List every full date (month, day and year) in the labor relations decision below.

TEXT PROVIDED –
____________
19:0290(40)CA - Army Reserve Components Personnel and Administration Center, St. Louis, MO and AFGE Local 900 -- 1985 FLRAdec CA



[ v19 p290 ]
19:0290(40)CA
The decision of the Authority follows:


 19 FLRA No. 40
 
 U.S. ARMY RESERVE COMPONENTS PERSONNEL
 AND ADMINISTRATION CENTER
 ST. LOUIS, MISSOURI
 Respondent
 
 and
 
 AMERICAN FEDERATION OF GOVERNMENT
 EMPLOYEES, LOCAL 900, AFL-CIO
 Charging Party
 
                                            Case No. 7-CA-20375
 
                            DECISION AND ORDER
 
    This matter is before the Authority pursuant to the Acting Regional
 Director's "Order Transferring Case to the Federal Labor Relations
 Authority" in accordance with section 2429.1(a) of the Authority's Rules
 and Regulations.
 
    Upon consideration of the entire record, including the stipulation of
 facts, accompanying exhibits, and the parties' contentions, the
 Authority finds:
 
    The American Federation of Government Employees, Local 900, AFL-CIO
 (the Union), has been recognized by the U.S. Army Reserve Components
 Personnel and Administration Center (the Respondent) since January 8,
 1970, as the exclusive representative of all career or career
 conditional civilian employees of the U.S. Army Reserve Components
 Personnel and Administration Center, St. Louis, Missouri.  Since April
 18, 1980, the Union has also been certified as the exclusive
 representative of all temporary and part-time employees and employees on
 excepted appointments, including VRA employees and handicapped
 employees, with a reasonable expectation of continued employment beyond
 90 days.  The Respondent and the Union are parties to a collective
 bargaining agreement dated August 6, 1974.
____________
PROVIDED DATA –
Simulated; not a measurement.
{"formula": "Pd4Pt5Cu2", "space_group": "C2/m", "property": "electric field gradients and quadrupole couplings", "method": {"name": "r²SCAN", "program": "our DFT code", "known_error": "In our tests on 74 crystals, 83 quadrupole couplings of various elements lay typically 10% from the measured ones, and within 25% four times in five, though small ones can be far off."}, "notes": ["The gradients are for atoms at rest. Vzz is the tensor's principal value of largest size. A coupling is the size of eQVzz/h, for the isotope's tabulated quadrupole moment Q (Stone, IAEA, INDC(NDS)-0833, 2021). A site's number counts its element's sites in the structure's order. The gradients are calculated with harder PAW data than usual, which can change the gradients at elements other than Pt by about a tenth.", "Spin–orbit coupling is left out, which can move the gradients at and beside Pt. In our tests it moved some heavy elements' by next to nothing, and Bi's in Bi₂Se₃ by over half."], "caution": "Some of these results are doubtful; see the notes after them.", "values": {"sites": {"Pd1": {"Vzz_1e21_V_per_m2": -1.95, "asymmetry": 0.92, "isotope": "105Pd", "quadrupole_coupling_size_MHz": 31.2, "highest_NQR_line_MHz": 8.36}, "Pd2": {"Vzz_1e21_V_per_m2": -3.29, "asymmetry": 0.08, "isotope": "105Pd", "quadrupole_coupling_size_MHz": 52.5, "highest_NQR_line_MHz": 15.7}, "Cu": {"Vzz_1e21_V_per_m2": 0.82, "asymmetry": 0.18, "isotope": "63Cu", "quadrupole_coupling_size_MHz": 4.34, "highest_NQR_line_MHz": 2.18}}}, "structure": {"cell": {"a": 13.996, "b": 3.871, "c": 6.115, "beta": 105.43}, "sites": [["Pd", "4i", 0.1824, 0, 0.8995], ["Pd", "4i", 0.4545, 0, 0.2813], ["Pt", "2a", 0, 0, 0], ["Pt", "4i", 0.2726, 0, 0.3687], ["Pt", "4i", 0.3676, 0, 0.817], ["Cu", "4i", 0.0885, 0, 0.4524]], "relaxed_in": "r²SCAN", "starting_structure": "a calculated one from the Alexandria database"}, "ground_state": {"method": "r²SCAN", "program": "our DFT code", "energy_above_hull_meV_per_atom": 20, "magnetic_order": "none"}, "notes_on_the_results": {"notes": ["At Pt2, a coarser mesh of k-points changes the gradient by 22%.", "At Pt3, a coarser mesh of k-points changes the gradient by 10%.", "By Löwdin's projections, Pt1's d orbitals hold 8.99 electrons, and dxy + dx²−y² − (dxz + dyz)/2 − dz² is +0.06, with z along the axis of Vzz; Pt2's d orbitals hold 8.99 electrons, and dxy + dx²−y² − (dxz + dyz)/2 − dz² is +0.01, with z along the axis of Vzz; Pt3's d orbitals hold 8.98 electrons, and dxy + dx²−y² − (dxz + dyz)/2 − dz² is +0.07, with z along the axis of Vzz. These counts move charge from anions to cations, so they compare only between sites with like neighbours, and to about 0.03 electron. A positive imbalance makes Vzz more positive, but uneven p orbitals, which aren't counted, often outweigh it.", "The gradient at Pd1, Pd2, Pt1, Pt2 and Pt3 is what is left of large parts that cancel. In our repeats of gradients over 0.3 × 10²¹ V/m² that passed our other checks, our DFT code's and VASP's sizes differed by over a quarter at 3 of 36 sites of Pd and 12 of 55 of Pt.", "At Pd1, Pd2 and Cu, a coarser mesh of k-points may change the gradient by up to a quarter, or by 0.04 × 10²¹ V/m² where it is small.", "Where the asymmetry is near 1, Vzz's sign and axis say little."]}, "run_times": {"this_property": ["Our DFT code, r²SCAN single point with electric field gradients, 2 runs (11 atoms, 800 eV cutoff): 44 s (600 k-points) and 1.8 min (1,280 k-points) on 16 vCPUs (AMD EPYC).", "Our DFT code, r²SCAN single point (11 atoms, 600 k-points): 24 s on 16 vCPUs (AMD EPYC).", "Together these used 47 vCPU-minutes."]}}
____________
OUTPUT OF THE TASK –
January 8, 1970
April 18, 1980
August 6, 1974